The plan would reduce benefits by gradually raising the retirement age, gradually trimming benefits for the top 70 percent of earners and guaranteeing a higher minimum benefit to low-income retirees.
Workers under 55 would also have the option of investing some or all of their Social Security payments in a controlled set of investment options.
"I want to make sure Social Security is around not only for my father, who is 83, but for my son, who is 20," Pompeo said. "We've got to do something."
He learned something about the mindset of other freshman representatives while going through an orientation with them in Washington last month.
"I was impressed with the seriousness of the group," he said. "Most of them campaigned on the same set of issues as I did. They were hearing the same things from the American people, 'Hey, you've got to take this on.' "
That included a couple of Democrats that he spoke with at length.
But he said it all comes down to staying on task. That's how he approached his role as a tank platoon leader.
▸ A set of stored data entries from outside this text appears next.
Simulation summary

polar Pca2₁ phase of ZrO2 with 6.25 cat.% Y and 6.25 cat.% Ta, (001) film, +2% biaxial strain, Zr28Y2Ta2O64 SQS cell, single domain, axis 1 = long axis, axis 3 ∥ P (fluorite reference); r2SCAN+rVV10; clamped-ion piezoelectric stress constant e33: 0.61 C/m²; ionic contribution to the piezoelectric coefficient e33: -3.01 C/m²; clamped-ion C33: 407 GPa
yttrium-doped wurtzite Al0.67Sc0.33N (16.7% of cation sites), fully relaxed, single Al24Sc16Y8N48 SQS, single domain; r2SCAN+rVV10; clamped-ion piezoelectric stress constant e33: -0.46 C/m²; ionic contribution to the piezoelectric coefficient e33: 3.40 C/m²; clamped-ion C33: 323 GPa
polar orthorhombic (Pca21) HfO2 with Sc on 6.25% of the cation sites and compensating vacancies on 1.56% of the O sites, (111) film at -3% biaxial strain, one quasi-random Hf30Sc2O63 cell, single domain, axis 1 the long one and 3 along the polarization as counted from fluorite; r2SCAN+rVV10; clamped-ion piezoelectric stress constant e33: 0.60 C/m²; ionic contribution to the piezoelectric coefficient e33: -2.43 C/m²; clamped-ion C33: 485 GPa
wurtzite AlN with Ga on 4.17% of the cation sites and Y on 4.17% of the cation sites, stress-free, one quasi-random Al44Ga2Y2N48 cell, single domain; r2SCAN+rVV10; clamped-ion piezoelectric stress constant e33: -0.47 C/m²; ionic contribution to the piezoelectric coefficient e33: 2.02 C/m²; clamped-ion C33: 455 GPa
AlN (wurtzite), Zn content 8.33% and Zr content 8.33% of cation sites, (0001) growth plane, +1% biaxial strain, one quasi-random Al40Zn4Zr4N48 simulation cell, free of domain walls; r2SCAN+rVV10; clamped-ion piezoelectric stress constant e33: -0.48 C/m²; ionic contribution to the piezoelectric coefficient e33: 2.46 C/m²; clamped-ion C33: 421 GPa
polar orthorhombic (Pca21) ZrO2 with Sc on 6.25% of the cation sites and compensating vacancies on 1.56% of the O sites, (001) film, -3% biaxial strain, Zr30Sc2O63 SQS cell, single domain, axis 1 = long axis, axis 3 ∥ P (fluorite reference); r2SCAN+rVV10 (remark: functionals disagree widely); clamped-ion piezoelectric stress constant e33: 0.68 C/m²; ionic contribution to the piezoelectric coefficient e33: -1.04 C/m²
polar orthorhombic (Pca21) ZrO2 with Ba on 3.12% of the cation sites and compensating vacancies on 1.56% of the O sites, fully relaxed (zero stress), one Zr31BaO63 SQS realization, single ferroelectric domain, Voigt axes 1 ∥ long lattice vector and 3 ∥ P counted from fluorite; r2SCAN+rVV10; clamped-ion piezoelectric stress constant e33: 0.61 C/m²; ionic contribution to the piezoelectric coefficient e33: -2.23 C/m²; clamped-ion C33: 407 GPa
lutetium-doped wurtzite AlN (16.7% of cation sites), (0001) growth plane, -2% biaxial strain, one quasi-random Al40Lu8N48 simulation cell, free of domain walls; r2SCAN+rVV10; clamped-ion piezoelectric stress constant e33: -0.59 C/m²; ionic contribution to the piezoelectric coefficient e33: 1.95 C/m²; clamped-ion C33: 448 GPa
GaN (wurtzite), Zn content 4.17% and Nb content 2.08% of cation sites, fully relaxed, single Ga45Zn2NbN48 SQS, single domain; r2SCAN+rVV10; clamped-ion piezoelectric stress constant e33: -0.89 C/m²; ionic contribution to the piezoelectric coefficient e33: 1.72 C/m²; clamped-ion C33: 456 GPa
lutetium-doped wurtzite AlN (16.7% of cation sites), fully relaxed, single Al40Lu8N48 SQS, single domain; r2SCAN+rVV10; clamped-ion piezoelectric stress constant e33: -0.47 C/m²; ionic contribution to the piezoelectric coefficient e33: 2.32 C/m²; clamped-ion C33: 415 GPa
GaN (wurtzite), Zn content 16.7% and Sn content 16.7% of cation sites, fully relaxed, single Ga32Zn8Sn8N48 SQS, single domain; r2SCAN+rVV10; clamped-ion piezoelectric stress constant e33: -0.83 C/m²; ionic contribution to the piezoelectric coefficient e33: 1.78 C/m²; clamped-ion C33: 423 GPa
yttrium-doped wurtzite AlN (8.33% of cation sites), (0001) growth plane, -1% biaxial strain, one quasi-random Al44Y4N48 simulation cell, free of domain walls; r2SCAN+rVV10; clamped-ion piezoelectric stress constant e33: -0.52 C/m²; ionic contribution to the piezoelectric coefficient e33: 2.03 C/m²; clamped-ion C33: 454 GPa
wurtzite GaN with Y on 33.3% of the cation sites, stress-free, one quasi-random Ga32Y16N48 cell, single domain; r2SCAN+rVV10; clamped-ion piezoelectric stress constant e33: -0.80 C/m²; ionic contribution to the piezoelectric coefficient e33: 2.68 C/m²; clamped-ion C33: 335 GPa
polar orthorhombic (Pca21) ZrO2 with Zn on 9.38% of the cation sites and compensating vacancies on 4.69% of the O sites, fully relaxed (zero stress), one Zr29Zn3O61 SQS realization, single ferroelectric domain, Voigt axes 1 ∥ long lattice vector and 3 ∥ P counted from fluorite; r2SCAN+rVV10; clamped-ion piezoelectric stress constant e33: 0.44 C/m²; ionic contribution to the piezoelectric coefficient e33: -1.41 C/m²; clamped-ion C33: 399 GPa
polar orthorhombic (Pca21) HfO2 with Er on 6.25% of the cation sites and compensating vacancies on 1.56% of the O sites, (111) film, +2% biaxial strain, Hf30Er2O63 SQS cell, single domain, axis 1 = long axis, axis 3 ∥ P (fluorite reference); r2SCAN+rVV10; clamped-ion piezoelectric stress constant e33: 0.56 C/m²; ionic contribution to the piezoelectric coefficient e33: -1.90 C/m²; clamped-ion C33: 427 GPa
polar Pca2₁ phase of HfO2 with 6.25 cat.% La and 6.25 cat.% Ta, fully relaxed (zero stress), one Hf28La2Ta2O64 SQS realization, single ferroelectric domain, Voigt axes 1 ∥ long lattice vector and 3 ∥ P counted from fluorite; r2SCAN+rVV10; clamped-ion piezoelectric stress constant e33: 0.62 C/m²; ionic contribution to the piezoelectric coefficient e33: -2.21 C/m²; clamped-ion C33: 444 GPa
DFT results

Ba2Bi2S5 (C2/m) by r2SCAN+rVV10 → shear modulus μ 18.8 GPa, elastic modulus 50.3 GPa, Poisson's coefficient ν 0.34, calculated density 5.27 g/cm^3, inverse volume compressibility 51.8 GPa, universal anisotropy index A^U 2.0
Nb2Ga (I4/mcm) by DFT (r2SCAN) → shear modulus μ 112 GPa, elastic modulus 278 GPa, Poisson's coefficient ν 0.24, calculated density 8.30 g/cm^3, inverse volume compressibility 179 GPa, universal anisotropy index A^U 0.19
Mg5CrRh6 (Immm) by DFT (r2SCAN) → shear modulus μ 72.1 GPa, elastic modulus 184 GPa, Poisson's coefficient ν 0.28, calculated density 7.56 g/cm^3, inverse volume compressibility 138 GPa, universal anisotropy index A^U 0.21
Hf6CoGe2 (P-62m) by DFT (r2SCAN) → shear modulus μ 69.7 GPa, elastic modulus 179 GPa, Poisson's coefficient ν 0.28, calculated density 12.5 g/cm^3, inverse volume compressibility 138 GPa, universal anisotropy index A^U 0.71
LaMgPt2Si2 (P-3m1) by DFT (r2SCAN) → shear modulus μ 51.6 GPa, elastic modulus 136 GPa, Poisson's coefficient ν 0.32, calculated density 9.00 g/cm^3, inverse volume compressibility 122 GPa, universal anisotropy index A^U 0.48
LaSnF7 (P21/c) by DFT (r2SCAN) → shear modulus μ 24.8 GPa, elastic modulus 61.4 GPa, Poisson's coefficient ν 0.24, calculated density 4.39 g/cm^3, inverse volume compressibility 36.6 GPa, universal anisotropy index A^U 3.4
Mn2Al3 (I4/mmm) by DFT (r2SCAN) → shear modulus μ 70.5 GPa, elastic modulus 174 GPa, Poisson's coefficient ν 0.23, calculated density 4.46 g/cm^3, inverse volume compressibility 108 GPa, universal anisotropy index A^U 0.28
YCo2B6 (Immm) by DFT (r2SCAN) → shear modulus μ 150 GPa, elastic modulus 373 GPa, Poisson's coefficient ν 0.24, calculated density 5.72 g/cm^3, inverse volume compressibility 240 GPa, universal anisotropy index A^U 0.38
Sc4Ru5Al (P4/mmm) by DFT (r2SCAN) → shear modulus μ 65.7 GPa, elastic modulus 173 GPa, Poisson's coefficient ν 0.32, calculated density 7.53 g/cm^3, inverse volume compressibility 159 GPa, universal anisotropy index A^U 0.22
CaGaN (P4/nmm) by DFT (r2SCAN) → shear modulus μ 56.9 GPa, elastic modulus 139 GPa, Poisson's coefficient ν 0.22, calculated density 4.32 g/cm^3, inverse volume compressibility 82.2 GPa, universal anisotropy index A^U 0.19 [measured: CaGaN (phase not stated): density 4.29 g/cm³ (tetragonal)]
ulexite (NaCaB5O6(OH)6·5H2O) by r2SCAN+rVV10 → shear modulus μ 19.7 GPa, elastic modulus 51.4 GPa, Poisson's coefficient ν 0.31, calculated density 2.05 g/cm^3, inverse volume compressibility 43.0 GPa, universal anisotropy index A^U 1.0 [measured: density 1.96 g/cm³ (ulexite)]
NiNb2Te2O10 (P-1) by r2SCAN+U → shear modulus μ 55.3 GPa, elastic modulus 131 GPa, Poisson's coefficient ν 0.18, calculated density 5.73 g/cm^3, inverse volume compressibility 67.4 GPa, universal anisotropy index A^U 0.79
HfTi3Pd2 (P4mm) by DFT (r2SCAN) → shear modulus μ 58.1 GPa, elastic modulus 154 GPa, Poisson's coefficient ν 0.33, calculated density 8.83 g/cm^3, inverse volume compressibility 149 GPa, universal anisotropy index A^U 1.4
HfNbMn2 (I4/mmm) by DFT (r2SCAN) → shear modulus μ 70.0 GPa, elastic modulus 175 GPa, Poisson's coefficient ν 0.25, calculated density 9.30 g/cm^3, inverse volume compressibility 116 GPa, universal anisotropy index A^U 0.79
Mg2RhPd (Fm-3m) by DFT (r2SCAN) → shear modulus μ 62.1 GPa, elastic modulus 159 GPa, Poisson's coefficient ν 0.28, calculated density 7.10 g/cm^3, inverse volume compressibility 118 GPa, universal anisotropy index A^U 0.18
Pr4MgCo (F-43m) by DFT (r2SCAN) → shear modulus μ 16.6 GPa, elastic modulus 43.6 GPa, Poisson's coefficient ν 0.31, calculated density 6.11 g/cm^3, inverse volume compressibility 38.4 GPa, universal anisotropy index A^U 0.16
BiFe2InO6 (R3) by r2SCAN+U → shear modulus μ 69.2 GPa, elastic modulus 181 GPa, Poisson's coefficient ν 0.31, calculated density 7.43 g/cm^3, inverse volume compressibility 152 GPa, universal anisotropy index A^U 0.26
iodine dioxide (P21/c) by r2SCAN+rVV10 → shear modulus μ 21.7 GPa, elastic modulus 52.8 GPa, Poisson's coefficient ν 0.22, calculated density 5.56 g/cm^3, inverse volume compressibility 30.7 GPa, universal anisotropy index A^U 0.61 [measured: density 4.97 g/cm³]
NaAlAs2O7 (P21/c) by DFT (r2SCAN) → shear modulus μ 50.7 GPa, elastic modulus 129 GPa, Poisson's coefficient ν 0.27, calculated density 4.03 g/cm^3, inverse volume compressibility 88.6 GPa, universal anisotropy index A^U 0.51 [measured: NaAlAs2O7 (monoclinic): density 4.02 g/cm³ (directly measured density)]
Zn2GaAl4 (R-3m) by DFT (r2SCAN) → shear modulus μ 27.8 GPa, elastic modulus 75.2 GPa, Poisson's coefficient ν 0.35, calculated density 4.66 g/cm^3, inverse volume compressibility 85.9 GPa, universal anisotropy index A^U 0.31
Sc3Zr3CuTe2 (P-62m) by DFT (r2SCAN) → shear modulus μ 51.6 GPa, elastic modulus 130 GPa, Poisson's coefficient ν 0.26, calculated density 6.10 g/cm^3, inverse volume compressibility 88.5 GPa, universal anisotropy index A^U 0.13
Ag5MgSbO6 (P-31c) by DFT (r2SCAN) → shear modulus μ 34.5 GPa, elastic modulus 94.9 GPa, Poisson's coefficient ν 0.37, calculated density 7.49 g/cm^3, inverse volume compressibility 124 GPa, universal anisotropy index A^U 2.8
SrLa2Ag3 (P4/mmm) by DFT (r2SCAN) → shear modulus μ 18.5 GPa, elastic modulus 48.6 GPa, Poisson's coefficient ν 0.32, calculated density 6.70 g/cm^3, inverse volume compressibility 44.5 GPa, universal anisotropy index A^U 0.07
BaSrMgAs2 (Cmc21) by r2SCAN+rVV10 → shear modulus μ 26.5 GPa, elastic modulus 65.5 GPa, Poisson's coefficient ν 0.24, calculated density 4.40 g/cm^3, inverse volume compressibility 40.1 GPa, universal anisotropy index A^U 0.55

"We needed to train every day so if we had to execute our mission, we were ready," Pompeo said, "and we wouldn't look back and say, 'Gosh, I wish we had trained that day instead of doing something different.'
"I think about this task the same way. We have to spend every moment just focused on the things we said we would do and working closely with the other 434 members of the House to convince them those are the things" that are right for the country.
At 9 a.m. on Jan. 3, the former fifth-grade Sunday school teacher will get the keys to his new office at 107 Cannon, and he can get to work.
Luck will have nothing to do with the results.